Material Handling: Manage Bulk-Resin Storage for 30 Silos on One Touchscreen
New Railcar Unloading Controller manages railcar unloading, silo selection, material routing, and silo filling from one control inside the building.
Conair’s Railcar Unloading (RCU) controller is available as an option for FLX-128 Plus material-handling control system or as a standalone control package. Conair says the RCU package seamlessly consolidates control functions that would otherwise be accessed with dedicated control panels serving individual railcar unloading systems, airlocks, material-routing valves, silo loaders and level sensors/monitors throughout the plant.
For processors already purchasing or thinking about purchasing resin in railcar quantities, the RCU controller offers the ability to set up and manage bulk-resin handling securely and economically, with the possibility of future expansion. Because it shows and controls the entire process on one touchscreen, it eliminates the need for processors to go outside or to manually monitor and operate dedicated equipment controls at the rail siding or at various locations in the plant.

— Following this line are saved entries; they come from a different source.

Trigonal Ba2CdB2O6 from first principles

Ba2CdB2O6 was derived from Ba2MgB2O6 (R-3m) by replacing Mg by Cd.

Method
r2SCAN: meta-GGA DFT (VASP), gave the structure
HSE06: hybrid DFT (VASP), at the r2SCAN geometry
PBEsol: plane-wave DFT (VASP), relaxed for itself

Computing times, on virtual CPUs of a shared Intel Xeon server
Method | k-points | One run
r2SCAN (VASP) | 7×7×7 | not given
r2SCAN (GPAW) | 7×7×7 | 10 min on 8 CPUs
PBEsol (VASP) | 7×7×7 | not given
r2SCAN+rVV10 (VASP) | 7×7×7 | not given
HSE06 (VASP) | 6×6×6 | not given
DD-r2SCANH (VASP) | 4×4×4 | not given
HSE06+BSE (VASP) | 5×5×5 | not given
One run is the wall time to compute the 11-atom cell from scratch, at fixed geometry with those k-points, plus any analysis of its bands, orbitals and charges, which differs between methods. HSE06 (VASP) takes its exact exchange from every second k-point along each axis. One run of DD-r2SCANH (VASP) leaves out the run for its permittivity. The time of a method with +BSE in its name includes its semilocal bands and screening, but not the run whose gap it borrows.

A machine-learned potential finds that this structure, once disturbed, distorts and gains at least 13 meV per atom.

Structure
The crystal is trigonal (R-3m). Its primitive cell in POSCAR format:
Ba2CdB2O6
1.0
2.7358 1.5795 5.7811
-2.7358 1.5795 5.7811
0 -3.159 5.7811
B O Cd Ba
2 6 1 2
Direct
0.4168 0.4168 0.4168
0.5832 0.5832 0.5832
0.7288 0.2898 0.7288
0.2712 0.7102 0.2712
0.7288 0.7288 0.2898
0.2712 0.2712 0.7102
0.2898 0.7288 0.7288
0.7102 0.2712 0.2712
0 0 0
0.2205 0.2205 0.2205
0.7795 0.7795 0.7795

Properties
Method | Band gap (eV) | Formation energy (eV/atom) | Volume per atom (Å³) | Harmonic-mean electron mass (m_e)
r2SCAN | 3.87 | −2.715 | 13.63 | 0.439
HSE06 | 4.99 | n/a | n/a | n/a
PBEsol | 3.15 | −2.538 | 13.37 | 0.425

In r2SCAN the gap is direct; the valence edge is mainly O p; the conduction edge is mainly Cd s and O s. The hybrid DD-r2SCANH in the program VASP disagrees on the band gap, giving 6.35 eV. Excitons were added by the Bethe-Salpeter equation (HSE06+BSE, in VASP), on PBEsol bands moved rigidly to the gap of HSE06. The equation's k-mesh and limited bands can put its refractive index 5% off, or 10% near the absorption edge. HSE06's gap is often 1 to 3 eV too narrow in a wide-gap crystal, and about 1 eV in a thin film, which puts the excitons too low by as much, and an index up to 15% too high. In HSE06+BSE, the mean refractive index at 589 nm is 1.93.

Experiment
A sample of this composition has been made, with a cell that fits C2/m (quoted by N'Faoui et al., 2019).

Stability
At 0 K, local-orbital vdW-DF-cx in the program SIESTA finds it unstable against strain.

Ba2RuHgO6 (Fm-3m)

Ba2RuHgO6 was modelled from Sr2RuZnO6 (I4/m) by replacing Sr by Ba, then replacing Zn by Hg.

r2SCAN: meta-GGA DFT (our DFT code), gave the structure
PBEsol: plane-wave DFT (our DFT code), relaxed for itself
MACE-MPA-0: machine-learned potential, relaxed for itself

Computing times, on virtual CPUs of a shared AMD EPYC server
Method | k-points | One run
r2SCAN (our DFT code) | 7×7×7 | 60 s on 1 CPU
r2SCAN (VASP) | 7×7×7 | not given
PBEsol (our DFT code) | 7×7×7 | 30 s on 1 CPU
LAK (VASP) | 7×7×7 | not given
MACE-MPA-0 | n/a | under 1 s on 1 CPU
PBEsol+DMFT (w2dynamics) | 10×10×10 | not given
One run is the wall time to compute the 10-atom cell from scratch, at fixed geometry with those k-points, plus any analysis of its bands, orbitals and charges, which differs between methods. DMFT's k-points and times are for primitive cells, which can have fewer atoms, and one run covers its bands and all the iterations of its loop.

A machine-learned potential finds that this structure, once disturbed, distorts and gains at least 47 meV per atom. r2SCAN tends to overstate a metal's moments. r2SCAN often misses the gap of magnetic compounds like this one. Bulk Ba2RuHgO6 was computed with parallel spins. At its relaxed geometry under PBEsol, the lower of two antiparallel starts ends within 15 meV per magnetic atom, so the true order is left open.

Method | Formation energy (eV/atom) | Spin moment per atom (μB) | Volume per atom (Å³) | Bulk modulus (GPa)
r2SCAN | −1.747 | 0.20 | 14.79 | n/a
PBEsol | −1.627 | 0.20 | 14.50 | 126
MACE-MPA-0 | −1.657 | n/a | 15.39 | 105

It has no band gap in r2SCAN, and the states at the Fermi level are mainly O p and Ru d. The hybrid HSE12s in our DFT code has no result, as its electronic state failed the program's own checks. The hybrid HSE06 in our DFT code has no result, as its electronic state failed the program's own checks. Dynamical mean-field theory (PBEsol+DMFT in w2dynamics; U = 4.8 eV and J = 0.62 eV on Ru d; a static U of 8 eV on O p) describes the paramagnet at 600 K. Such results depend on U and J, and some true Mott insulators stay metals. The paramagnet is a metal whose quasiparticles are damped, so its mass enhancement is rough. It has a mass enhancement of 2.7 and unscreened d moments of up to 1.9 μB.

At 0 K, PBEsol finds it unstable, with imaginary vibration at the zone centre (down to 135i cm⁻¹).

data_Ba2RuHgO6
_symmetry_space_group_name_H-M 'Fm-3m'
_symmetry_Int_Tables_number 225
_cell_length_a 8.395
_cell_length_b 8.395
_cell_length_c 8.395
_cell_angle_alpha 90
_cell_angle_beta 90
_cell_angle_gamma 90
loop_
_atom_site_label
_atom_site_fract_x
_atom_site_fract_y
_atom_site_fract_z
O1 0 0 0.2721
Hg1 0 0 0
Ba1 0.25 0.25 0.25
Ru1 0 0 0.5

Crystal record: AsSbSTe2 (R3m)

AsSbSTe2 was built from BiSbSTe2 (R3m; itself made from Sb2Te3 by substitution) by replacing Bi by As.

How was it computed?
We optimised the atoms and lattice with plane-wave PBE+D3(BJ) in GPAW, keeping the symmetry. For comparison we relaxed it with the machine-learned potential PET-OMat-S+D3(BJ).

Computing times, on virtual CPUs of a shared server
Method | k-points | One run
PBE+D3(BJ) (GPAW) | 10×10×10 | 3.4 min on 8 CPUs
PET-OMat-S+D3(BJ) | n/a | under 1 s on 1 CPU
One run is the wall time to compute the 5-atom cell from scratch, at fixed geometry with those k-points, plus any analysis of its bands, orbitals and charges, which differs between methods.

The formation energy's elemental references include the S8 molecule.

Where are the atoms?
The crystal is trigonal (R3m). Its primitive cell in POSCAR format:
AsSbSTe2
1.0
2.0054 1.1578 9.4515
-2.0054 1.1578 9.4515
0 -2.3156 9.4515
S Sb Te As
1 1 2 1
Direct
0.9964 0.9964 0.9964
0.3881 0.3881 0.3881
0.2204 0.2204 0.2204
0.7858 0.7858 0.7858
0.6093 0.6093 0.6093

Sb has 3 S at 2.85 and 3 Te at 2.95 Å.

What is known of its stability?
At 0 K, PET-OMat-S+D3(BJ) finds no imaginary vibration at the zone centre.

What does the calculation predict?
Method | Formation energy (eV/atom) | Volume per atom (Å³) | Bulk modulus (GPa)
PBE+D3(BJ) | −0.150 | 26.33 | n/a
PET-OMat-S+D3(BJ) | −0.137 | 26.66 | 40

Computed properties of SrNi2Pb2 (I4/mmm)

This crystal was built from SrNi2Si2 (I4/mmm) by replacing Si by Pb.

r2SCAN: meta-GGA DFT (our DFT code), gave the structure
HSE06: hybrid DFT (our DFT code), relaxed for itself
PBEsol: plane-wave DFT (our DFT code), relaxed for itself

Computing times, on virtual CPUs of a shared AMD EPYC server
Method | k-points | One run
r2SCAN (our DFT code) | 9×9×9 | 58 s on 1 CPU
r2SCAN (VASP) | 9×9×9 | not given
PBEsol (our DFT code) | 9×9×9 | 36 s on 1 CPU
r2SCAN+rVV10 (our DFT code) | 9×9×9 | 2.3 min on 2 CPUs
HSE06 (our DFT code) | 7×7×7 | 42 s on 4 CPUs
RPA@r2SCAN (VASP) | n/a | not given
One run is the wall time to compute the 5-atom cell from scratch, at fixed geometry with those k-points, plus any analysis of its bands, orbitals and charges, which differs between methods. The RPA's time for a cell covers about twenty starts of its program, on the primitive cell and several k-meshes, which count as one run.

A machine-learned potential finds that this structure, once disturbed, distorts and gains at least 65 meV per atom. The properties listed below are for a state with no moment on Ni. HSE06 tends to make a metal's bands too wide and its moments too large, so a GGA is often nearer to measurement. The density of states is a broadened average over interpolated bands, and can be 20% or more from the value at the Fermi level itself.

The crystal is tetragonal (I4/mmm). Its primitive cell in JSON:
{"lattice_angstrom": [[-4.5718, 0.0, 0.0], [0.0, 4.5718, 0.0], [2.2859, -2.2859, -5.5288]], "species": ["Pb", "Pb", "Ni", "Ni", "Sr"], "fractional": [[0.6439, 0.6439, 0.2878], [0.3561, 0.3561, 0.7122], [0.75, 0.25, 0.5], [0.25, 0.75, 0.5], [0.0, 0.0, 0.0]]}

At 0 K, PBEsol finds it unstable, with imaginary vibration at the zone centre (down to 49i cm⁻¹). The RPA's numerical error is about 5 meV per atom in a crystal with a clear gap and 15 in one without, or at times three times that, so it doesn't resolve smaller differences. Its formation energies count from magnetic elements whose own energies can be 0.1 to 0.2 eV per atom off. In RPA@r2SCAN (VASP), at the r2SCAN geometry, this crystal's formation energy from the elements is −0.155 eV/atom.

Property | Method and value
Formation energy (eV/atom) | r2SCAN gives −0.186, HSE06 gives −0.194, PBEsol gives −0.142
Volume per atom (Å³) | r2SCAN gives 23.11, HSE06 gives 23.27, PBEsol gives 22.56
Density of states at E_F (states/eV per atom) | r2SCAN gives 0.61, HSE06 gives 0.46, PBEsol gives 0.65
Highest phonon at Γ (cm⁻¹) | PBEsol gives 203

It has no band gap in r2SCAN. It has none in HSE06 either.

Crystal record: MoTaV2Ge2 (P4mm)

MoTaV2Ge2 was modelled from TiTaV2Ge2 (P4mm) by replacing Ti by Mo.

How was it computed?
Structure relaxed by r2SCAN in our DFT code. Relaxed separately: PBEsol (our DFT code).

Computing times, on virtual CPUs of a shared AMD EPYC server
Method | k-points | One run
r2SCAN (our DFT code) | 10×10×5 | 54 s on 1 CPU
PBEsol (our DFT code) | 10×10×5 | 31 s on 1 CPU
LAK (VASP) | 10×10×5 | not given
HSE06 (our DFT code) | 8×8×4 | 96 s on 2 CPUs
One run is the wall time to compute the 6-atom cell from scratch, at fixed geometry with those k-points, plus any analysis of its bands, orbitals and charges, which differs between methods.

A machine-learned potential finds that this structure, once disturbed, distorts and gains at least 21 meV per atom. The plasma energy is the unscreened one, from the bands' slopes on the Fermi surface, which was sampled on a fine grid of its own, and not on the k-mesh. It is not the plasmon's energy, which is shifted by transitions between bands. Among metals that have been measured, Drude fits to optical data mostly come within 10% of such values for simple and noble metals. They are up to about 40% lower for transition metals and their compounds, and lower still for strongly correlated ones. The mean over directions is a root mean square. Spin-orbit coupling can matter with Ta: in tests on metals with 5d elements, it lowered the plasma energy by 5% typically and 17% at most. The product ρλ of resistivity and mean free path follows from the Fermi surface alone, which was sampled on a fine grid of its own, and not on the k-mesh. It assumes one mean free path λ for all electrons, and gives neither ρ nor λ by itself. The smaller it is, the less resistivity a thin film's or wire's surfaces add. As a guide to real films it is rough: among metals that have been measured, fits to resistivity against thickness match it for some, and are larger for most, at times tenfold. The mean over directions is a harmonic one, and can be far from the value in any one direction: here the values in the basal plane and along c differ by a factor of up to 1.5. Spin-orbit coupling can matter with Ta: in tests on W and Pt, it raised ρλ by 10 to 25%.

Where are the atoms?
{"space_group": "P4mm (No. 99)", "abc_angstrom": [3.569, 3.569, 6.993], "angles": [90, 90, 90], "sites": [["Mo", "1a", 0, 0, 0.9963], ["V", "2c", 0, 0.5, 0.6342], ["Ge", "1a", 0, 0, 0.3732], ["Ge", "1b", 0.5, 0.5, 0.8957], ["Ta", "1b", 0.5, 0.5, 0.2775]]}

What does the calculation predict?
Property | Method and value
Formation energy (eV/atom) | r2SCAN gives −0.292, PBEsol gives −0.298
Volume per atom (Å³) | r2SCAN gives 14.84, PBEsol gives 14.60
Drude plasma energy (mean over directions), in eV | r2SCAN gives 3.87, PBEsol gives 3.79
Resistivity times mean free path, ρλ (mean over directions), in 10⁻¹⁶ Ω m² | r2SCAN gives 11.0, PBEsol gives 10.6

It has no band gap in r2SCAN, and the states at the Fermi level are mainly V d and Mo d. It has none in HSE06 either.

What is known of its stability?
At 0 K, PBEsol finds it unstable against strain.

Tetragonal CdNiF4 from first principles

This crystal was built from CdCoF4 (I4/mcm; itself made from CdCuF4 by substitution) by replacing Co by Ni.

Method
LDA: plane-wave DFT (Quantum ESPRESSO), gave the structure
MACE-MPA-0: machine-learned potential, relaxed for itself

Computing times, on virtual CPUs of a shared server
Method | k-points | One run
LDA (Quantum ESPRESSO) | 8×8×8 | 2.8 min on 16 CPUs
r2SCAN (VASP) | 8×8×8 | not given
MACE-MPA-0 | n/a | under 1 s on 1 CPU
One run is the wall time to compute the 12-atom cell from scratch, at fixed geometry with those k-points, plus any analysis of its bands, orbitals and charges, which differs between methods.

A machine-learned potential finds that this structure, once disturbed, distorts and gains at least 69 meV per atom. LDA often misses the gap of magnetic compounds like this one. Bulk CdNiF4 was computed with one antiparallel order, which can lower its symmetry. At its relaxed geometry under LDA, the parallel order ends about 135 meV per magnetic atom lower, so the moment, gap and stability given are not the ground state's.

Structure
The crystal is tetragonal (P4/mmm). Its 12-atom cell in fractional coordinates:
a, b, c = 6.273, 6.273, 6.273 Å; α, β, γ = 132.4°, 132.4°, 69.6°
F 0.865 0.365 0
F 0.635 0.135 0
F 0.135 0.635 0
F 0.635 0.635 0.5
F 0.365 0.865 0
F 0.865 0.865 0.5
F 0.365 0.365 0.5
F 0.135 0.135 0.5
Ni 0.5 0 0.5
Ni 0 0.5 0.5
Cd 0.25 0.25 0
Cd 0.75 0.75 0

Cd has 8 F at 2.27 Å; Ni has 8 F at 2.15 Å.

Properties
Formation energy (eV/atom): LDA gives −1.843
Volume per atom (Å³): LDA gives 11.00, MACE-MPA-0 gives 11.89

It has no band gap in LDA. Local-orbital PBE in the program CP2K has no result, as it didn't converge within the allowed steps.

Stability
At 0 K, MACE-MPA-0 finds it unstable against strain.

Tetragonal GaAl4Sb2As3 from first principles

This crystal was built from GaAl4P2As3 (I-4m2; itself made from AlAs by substitution) by replacing P by Sb.

HSE06: hybrid DFT (VASP), gave the structure
r2SCAN: meta-GGA DFT (VASP), relaxed for itself
MACE-MPA-0: machine-learned potential, relaxed for itself

Computing times, on virtual CPUs of a shared Intel Xeon server
Method | k-points | One run
HSE06 (VASP) | 3×3×3 | 9.4 min on 2 CPUs
r2SCAN (VASP) | 6×6×6 | 4 min on 1 CPU
r2SCAN+D3(BJ) (VASP) | 6×6×6 | 3.1 min on 2 CPUs
DSH (VASP) | 4×4×4 | 4.5 min on 16 CPUs
MACE-MPA-0 | n/a | under 1 s on 1 CPU
One run is the wall time to compute the 10-atom cell from scratch, at fixed geometry with those k-points, plus any analysis of its bands, orbitals and charges, which differs between methods. One run of DSH (VASP) leaves out the run for its permittivity. Semilocal runs correct the energies, forces and stresses of HSE06 (VASP) for a coarse k-mesh, and a single run's time leaves them out.

Spin-orbit coupling is left out of the properties listed below, though the crystal holds Sb. The HSE06 k-mesh is coarse, which can put its gap about 0.1 eV off.

The crystal is tetragonal (I-4m2). Its primitive cell in extended XYZ format, in Å:
10
Lattice="0 -4.1562 0 -4.1562 0 0 2.0781 -2.0781 -14.6117" pbc="T T T"
Al 0 -4.156 -8.674
Al -2.078 -2.078 -11.423
Al 0 -4.156 -3.189
Al -2.078 -2.078 -5.937
Sb -2.078 -4.156 -13.029
Sb -2.078 -4.156 -1.583
Ga -2.078 -2.078 0
As 0 -2.078 -10.046
As 0 -2.078 -4.566
As -2.078 -4.156 -7.306

Method | Band gap (eV) | Formation energy (eV/atom) | Volume per atom (Å³) | Bulk modulus (GPa)
HSE06 | 1.41 | −0.459 | 25.24 | 66
r2SCAN | 1.05 | −0.443 | 25.28 | 67
MACE-MPA-0 | n/a | −0.334 | 25.66 | 65

In HSE06 the gap is direct; the valence edge is mainly Sb p. SG4 typically makes a semiconductor's gap 1.2 eV too narrow. SG4 in the program VASP disagrees on the band gap, giving 0.58 eV. WC in the program ABINIT disagrees on the band gap, giving 0.63 eV.

At 0 K, PBEsol in the program VASP finds no imaginary vibration at the zone centre.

Magnetic moments of RbKCoF5 (C2/m)

The starting structure is that of K2FeF5 (C2/m), with Fe replaced by Co, and the K on one of its sites replaced by Rb.

VASP relaxed the atoms and the lattice in PBE+U, with PBE PAW potentials (F, K_sv, Co, Rb_sv), a 520 eV cutoff, Gaussian smearing of 0.05 eV, U = 3.32 eV on Co d and 5×5×4 k-points along the computed cell's own vectors. r2SCAN was run once at that geometry, with no U, from the same starting spins. The spins are collinear and spin–orbit coupling is left out, so no moment has an orbital part. An atom's moment is the part within a sphere round it, so the atoms' moments needn't add up to the cell's. In a test, such moments on V to Ni lay typically 0.2 to 0.4 μB from measured ordered moments. In a test, a search of spin orders like the one below ended with antiparallel spins for three in four known antiferromagnets, and with parallel ones for seven in eight ferromagnets.

Computing times, on virtual CPUs of a shared Intel Xeon server
Method | k-points | Work | Runs | Total CPU time
PBE+U (VASP) | 5×5×4 | 1 cell of 16 atoms, relaxed | 13 | 17 h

The RCU controller includes an Allen-Bradley PLC pre-programmed with necessary control logic, an I/O control panel, and a separate 10-inch high-resolution HMI monitor designed for indoor/outdoor use. In plants equipped with Conair FLX-128 Plus material handling controls, the RCU PLC and control-I/O box plug directly into the main FLX-128 Plus control panel. Otherwise, the controller operates in stand-alone mode. Unloading elements connect via Ethernet directly or via remote I/O expansion panels.
During setup, users follow a graphical system diagram to identify and enter all system elements: railcar unloaders, airlocks, pumps, directional valves, silo receivers and silo level sensors. Then, by configuring pumps, airlocks, and directional valves, processors can create and test material pathways that route resin from any railcar unloader to any silo. The RCU controller can manage up to five railcar unloading systems and up to five airlocks, which transfer incoming material from vacuum-powered railcar unloaders to the pressure-driven conveying and silo-loading system. It can also run up to 12 multi-position valves (2-, 3-, or 4-way), which direct material flows through conveyor plumbing to the selected silo. Finally, it can control receiving, filling and level monitoring operations in up to 30 silos.